AIM OF THE TASK: In the writing review below, what does the reviewer say a swear word creates each time it is put into a sentence?

Hello, hello, wasup? Yeah, okay, I'll skip on my regular format (pragraph by paragraph with my general thoughts at the end) because it really doesn't work all that well for a work like this, at least, the way that I use it, and just give my general opinions.

I will first complement you on your imagry and your use of purple prose to create a stunning picture in the minds of your readers. You really did do a great job on that front.

Okay, I'm done being nice.

I have no problem with swearing. I swear like a sailor myself (when not in the presence of athority figures), but here it does nothing for the piece. Every time a swear word is put into a sentence, either on its own, between words, or in the middle of a word, it creates a sort of pause that breaks up the flow of the words. This can be good, in the same way that perfectly smooth brushstrokes are not always a painter's goal, but where the goal is to create vivd images and feelings, swearwords can only serve to hurt the final product. There are and will always be exceptions, but this is not one.

Also, on the topic of your imagery and word choice, your constant remiders of the blood, the glass, the injury, are necessary in some places, but in a few (and I mean very few, this wasn't a very big problem) your reminding us, the readers, of those things took away from whatever new piece of imagery you were adding to the scene.

Overall, it was a great peice. Not without flaws, but those that I could see were few and, well, not far between due to the general shortness of the piece, but certainly few. Wonderful job.




4revgreen says...


thank you for the review :-) it means a lot. The only reason i used swearing was because this was originally going to be the start of a longer story, where the protagonist was a very angry and disturbed individual, but I do see your point. Thank you again



Teddybear says...

SUPPLIED MATERIAL:
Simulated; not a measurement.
{"formula": "LaPt4Si12", "space_group": "Im-3", "property": "relaxed structure and formation energy", "method": {"name": "r²SCAN", "program": "dft", "known_error": "On alloys and other crystals with few anions or none in our tests, it missed measured formation enthalpies by 0.05 eV per atom and volumes by 1.5% on average. Its competing phases and elements may have used any of our builds. Put on one zero, their energies agreed within 0.13 meV per atom in nine of ten, but about one magnetic run in fifty ended in another state."}, "notes": ["A learned potential took the relaxation's first steps, and DFT finished it. No distortion of lower symmetry was looked for, except any that an order of spins or orbitals brings, so the crystal may be unstable against one.", "The values with spin–orbit coupling rest on a further run, with no atom moved. All the others leave it out.", "The hull is built from a list of measured and predicted phases of these elements, in the same method. Most of those were relaxed by a learned potential and then loosely by DFT, which in a few left the potential's cell as it was.", "In our tests the cohesive energies of 22 transition metals missed by 0.4 eV per atom on average, and a compound carries its elements' errors in proportion.", "The states at the Fermi level are averaged over about 0.1 eV.", "The formation energy is relative to double hcp La, fcc Pt and diamond Si.", "Our list of phases has no other structure of this formula, so none was compared."], "structure": {"cell": {"a": 8.378}, "sites": [["La", "2a", 0, 0, 0], ["Pt", "8c", 0.25, 0.25, 0.25], ["Si", "24g", 0, 0.1489, 0.3588]], "relaxed_in": "r²SCAN", "before_relaxation": {"source": "a calculated one from the Alexandria database", "space_group": "Im-3", "cell": {"a": 8.404}, "sites": [["La", "2a", 0, 0, 0], ["Pt", "8c", 0.25, 0.25, 0.25], ["Si", "24g", 0, 0.1485, 0.3591]]}}, "values": {"formation_energy_eV_per_atom": -0.471, "energy_above_hull_meV_per_atom": 45, "cohesive_energy_eV_per_atom": 5.33, "band_gap_eV": 0.0, "states_at_fermi_level_per_eV_per_atom": 0.56, "unenhanced_sommerfeld_coefficient_mJ_per_K2_per_mol_of_atoms": 1.33, "density_g_per_cm3": 7.1, "volume_Å3_per_atom": 17.29, "magnetic_order": "none", "formation_energy_with_spin_orbit_eV_per_atom": -0.47, "band_gap_with_spin_orbit_eV": 0.0, "states_at_fermi_level_with_spin_orbit_per_eV_per_atom": 0.54, "dimensions_of_bonding": 3, "is_polar": false, "nearest_neighbours_Å": {"Si–Si": 2.37, "Pt–Si": 2.44, "La–Si": 3.25}, "neighbours": {"La": "12 Si at 3.25 Å", "Pt": "6 Si at 2.44 Å [octahedron, angles 81 to 99°]", "Si": "2 Si at 2.37 and 2.50 Å, 2 Pt at 2.44 Å and 1 La at 3.25 Å [4 more Si at 3.17 Å]"}, "shortest_distances_of_other_pairs_Å": {"La–Pt": 3.63}, "lowest_mixture_of_other_formulas": [{"formula": "Si", "share_of_atoms": 0.412}, {"formula": "PtSi", "space_group": "Pnma", "share_of_atoms": 0.294, "formation_energy_eV_per_atom": -0.69, "structure_is_from": "the Materials Project"}, {"formula": "La2Pt3Si5", "space_group": "Ibam", "share_of_atoms": 0.294, "formation_energy_eV_per_atom": -1.063, "structure_is_by_analogy": true}], "energy_above_that_mixture_meV_per_atom": 45}, "notes_on_the_results": {"notes": ["The relaxed crystal is itself among the listed phases, one built by analogy with a form of LaPt₄Ge₁₂.", "No moments survive from a start with parallel spins."]}, "run_times": {"relaxation_and_ground_state": ["The learned potential PET-MAD, first guess at the structure, which DFT may not use (17 atoms): 13 s on 4 vCPUs (AMD EPYC).", "r²SCAN single point, 4 runs (17 atoms): from 8 s (5×5×5 k-mesh, light settings) to 15 s (7×7×7 k-mesh) on 4 vCPUs (AMD EPYC), summing to 50 s.", "r²SCAN relaxation (17 atoms, 5×5×5 k-mesh, 5 steps): 6 s on 16 vCPUs (AMD EPYC).", "r²SCAN single point with band energies (17 atoms, 6×6×6 k-mesh, bands at 59 k-points): 9 s on 16 vCPUs (AMD EPYC).", "r²SCAN single point with density of states (17 atoms, 4×4×4 k-mesh, 8×8×8 k-mesh for the density of states): 10 s on 16 vCPUs (AMD EPYC).", "r²SCAN+SOC single point with density of states (17 atoms, 4×4×4 k-mesh, 8×8×8 k-mesh for the density of states): 12 s on 16 vCPUs (AMD EPYC).", "Together these used 14 vCPU-minutes."]}}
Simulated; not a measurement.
{"formula": "ScPO4", "space_group": "I4_1/amd", "property": "the electronic and static permittivities, Born charges and optical vibrations at Γ", "method": {"name": "the dielectric response, starting from the crystal as relaxed in HSEsol", "program": "our DFT code", "run_in": "HSEsol", "as_run": ["Our DFT code calculated the response to a field and the vibrations at Γ by perturbation theory in HSEsol, for the relaxed crystal. The force constants come from a coarser k-mesh than usual, and are corrected by the change that r²SCAN shows between the two."], "by_quantity": ["birefringence: HSEsol, of the electrons alone, at long wavelengths; in size", "refractive index: HSEsol, of the electrons alone, at long wavelengths"], "in_general": "Perturbation theory gives the electronic permittivity and, except in most magnets, the Born charges. Where it can't take the ground state's functional, another stands in. Harmonic vibrations give the ions' part. Against measurements, r²SCAN's electronic permittivity was typically 5% off (HSE06's 2%), at worst 31% high or 66% low, and the top frequency 3%. Across 120 crystals, r²SCAN's static permittivity was typically 4% off below 20, and 21% above. Our DFT code gives the electrons' response and force constants. A repeat uses VASP. Our own scripts take slopes where runs give only forces or Berry phases, impose symmetry and sum rules, find the modes, and apply Gonze and Lee's formulas."}, "notes": ["Our DFT code calculated the response to a field and the vibrations at Γ by perturbation theory in HSEsol, for the relaxed crystal. The force constants come from a coarser k-mesh than usual, and are corrected by the change that r²SCAN shows between the two."], "values": {"electronic_permittivity": 3.36, "static_permittivity": 10.3, "refractive_index": 1.834, "birefringence": 0.114, "lowest_optical_vibration_at_Γ_in_cm⁻¹": 127, "highest_vibration_at_Γ_without_the_longitudinal_shift_in_cm⁻¹": 1116, "highest_vibration_at_Γ_with_the_longitudinal_shift_in_cm⁻¹": 1240}, "structure": {"origin_choice": 2, "cell": {"a": 6.541, "c": 5.746}, "sites": [["Sc", "4a", 0, 0.75, 0.125], ["P", "4b", 0, 0.25, 0.375], ["O", "16h", 0, 0.0695, 0.2059]], "relaxed_in": "HSEsol", "starting_structure": "a measured one from the Crystallography Open Database"}, "notes_on_the_results": {"notes": ["Electronic permittivity ε∞, with the ions held: 3.22 in the plane of a and b and 3.64 along c, with a mean of 3.36. Well below the gap and above the vibrations, the mean gives a refractive index of 1.834, and the birefringence is 0.114, with the higher index for a field along c.", "Born charges in e, as means over directions: Sc +3.94, P +3.86 (principal values +3.49, +3.49 and +4.61), O −1.95 (principal values −2.92, −1.86 and −1.06).", "Static permittivity, with the ions free and the cell held: 9.43 in the plane of a and b and 11.9 along c, with a mean of 10.3. Of the 6.90 that the ions add to the mean, 3.16 comes from the vibration at 283 cm⁻¹ (kinetic energy 64% Sc and 29% O), 2.44 from that at 334 cm⁻¹ (60% Sc and 40% O) and 0.59 from that at 1021 cm⁻¹ (60% O and 40% P). The polar vibrations' mean frequency, weighted by what each adds and taken over inverse squares, is 327 cm⁻¹.", "Optical vibrations at Γ, without the longitudinal shift, run from 127 to 1116 cm⁻¹, and number 33. The lowest one's kinetic energy is 100% O, and the highest one's 62% O and 38% P. With the field that a long polar wave brings, the highest frequency in any direction is 1240 cm⁻¹, and that vibration's kinetic energy is 53% O and 46% P."]}, "run_times": {"this_calculation": ["Our DFT code, HSEsol DFPT Γ-point phonons with their ground state (12 atoms, 4×4×4 k-mesh): 4.4 min on 16 vCPUs (Intel Xeon).", "Our DFT code, r²SCAN DFPT Γ-point phonons with their ground state, 2 runs (12 atoms): 13 s (72 k-points) and 32 s (4×4×4 k-mesh) on 16 vCPUs (Intel Xeon).", "Our DFT code, HSEsol single point (12 atoms, 3×3×3 k-mesh): 9 s on 16 vCPUs (Intel Xeon).", "Our DFT code, HSEsol DFPT permittivity and Born charges with their ground state (12 atoms, 3×3×3 k-mesh, 4×4×4 k-mesh for the field's response in a reduced basis, 384-point k-mesh for the sum of the electric susceptibility, 3×3×3 k-mesh for the exact exchange in that response): 6.4 min on 16 vCPUs (Intel Xeon).", "Together these used 3.1 vCPU-hours."]}}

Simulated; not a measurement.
{"formula": "Mo2CrPd8", "space_group": "C2/m", "property": "electric field gradients and quadrupole couplings", "method": {"name": "r²SCAN", "program": "our DFT code", "known_error": "In our tests on 74 crystals, none a known magnet or with a U, 83 quadrupole couplings lay typically 10% from the measured ones, but small ones can be far off, and in four salts with nearly degenerate d orbitals Fe's Mössbauer splittings were mostly 1.6 to 3 times too large."}, "notes": ["The gradients are for atoms at rest. Vzz is the tensor's principal value of largest size. A coupling is the size of eQVzz/h, for the isotope's tabulated quadrupole moment Q (Stone, IAEA, INDC(NDS)-0833, 2021). A site's number counts its element's sites in the structure's order.", "The gradients are those of the magnetic state, whose order, uneven filling of the orbitals or slight distortion can give a site a gradient or an asymmetry that the structure's symmetry forbids. Where it makes a site's atoms differ, the largest is given. An NQR line leaves out the hyperfine field of that order, which would split it.", "The remaining notes are on the crystal's structure and ground state.", "r²SCAN puts the magnetic metals Cr, Fe and Co too low in energy beside many of their compounds, so one that has been made can seem unstable, most of all where that element is among its competing phases.", "r²SCAN can give a metal moments that are too large, or that the real one lacks, and can choose the wrong order."], "caution": "Some of these results are doubtful; see the notes after them.", "structure": {"cell": {"a": 14.171, "b": 3.881, "c": 6.162, "beta": 104.74}, "sites": [["Mo", "4i", 0.2715, 0, 0.375], ["Cr", "2a", 0, 0, 0], ["Pd", "4i", 0.0925, 0, 0.4522], ["Pd", "4i", 0.1825, 0, 0.9132], ["Pd", "4i", 0.3619, 0, 0.8151], ["Pd", "4i", 0.4528, 0, 0.2701]], "relaxed_in": "r²SCAN", "starting_structure": "a calculated one from the Alexandria database"}, "values": {"sites": {"Mo": {"Vzz_1e21_V_per_m2": 1.87, "asymmetry": 0.46, "isotope": "95Mo", "quadrupole_coupling_size_MHz": 0.995, "highest_NQR_line_MHz": 0.287}, "Cr": {"Vzz_1e21_V_per_m2": -1.04, "asymmetry": 0.96, "Vzz_axis": "at 44° to its shortest bond (to Pd)", "isotope": "53Cr", "quadrupole_coupling_size_MHz": 3.77, "highest_NQR_line_MHz": 2.16}, "Pd1": {"Vzz_1e21_V_per_m2": 2.58, "asymmetry": 0.53, "isotope": "105Pd", "quadrupole_coupling_size_MHz": 41.1, "highest_NQR_line_MHz": 11.8}, "Pd2": {"Vzz_1e21_V_per_m2": 2.67, "asymmetry": 0.18, "isotope": "105Pd", "quadrupole_coupling_size_MHz": 42.6, "highest_NQR_line_MHz": 12.7}, "Pd3": {"Vzz_1e21_V_per_m2": -4.63, "asymmetry": 0.97, "isotope": "105Pd", "quadrupole_coupling_size_MHz": 74.0, "highest_NQR_line_MHz": 19.7}, "Pd4": {"Vzz_1e21_V_per_m2": 3.71, "asymmetry": 0.15, "isotope": "105Pd", "quadrupole_coupling_size_MHz": 59.1, "highest_NQR_line_MHz": 17.7}}}, "ground_state": {"method": "r²SCAN", "program": "our DFT code", "energy_above_hull_meV_per_atom": 26, "magnetic_order": "antiferromagnetic"}, "notes_on_the_results": {"notes": ["By Löwdin's projections, Cr's d orbitals hold 4.85 electrons, and dxy + dx²−y² − (dxz + dyz)/2 − dz² is −0.08, with z along the axis of Vzz. These counts move charge from anions to cations, so they compare only between sites with like neighbours, and to about 0.03 electron. A positive imbalance makes Vzz more positive, but uneven p orbitals, which aren't counted, often outweigh it.", "The gradient at Pd1, Pd2, Pd3 and Pd4 is what is left of large parts that cancel. In our repeats of gradients over 0.3 × 10²¹ V/m² that passed our other checks, our DFT code's and VASP's sizes differed by over a quarter at 3 of 36 sites of Pd and 12 of 55 of Pt.", "At Mo, Pd1, Pd2, Pd3 and Pd4, a coarser mesh of k-points may change the gradient by up to a quarter, or by 0.04 × 10²¹ V/m² where it is small.", "Where the asymmetry is near 1, Vzz's sign and axis say little."]}, "run_times": {"this_property": ["Our DFT code, r²SCAN single point with electric field gradients (22 atoms, 648 k-points, spin-polarised): 1.9 min on 32 vCPUs (AMD EPYC).", "Our DFT code, r²SCAN single point with electric field gradients (22 atoms, 288 k-points, spin-polarised): 2.1 min on 16 vCPUs (AMD EPYC).", "Our DFT code, r²SCAN single point (22 atoms, 288 k-points, spin-polarised): 2.8 min on 16 vCPUs (AMD EPYC).", "Together these used 2.3 vCPU-hours."]}}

EXERCISE RESPONSE: A sort of pause that breaks up the flow of the words.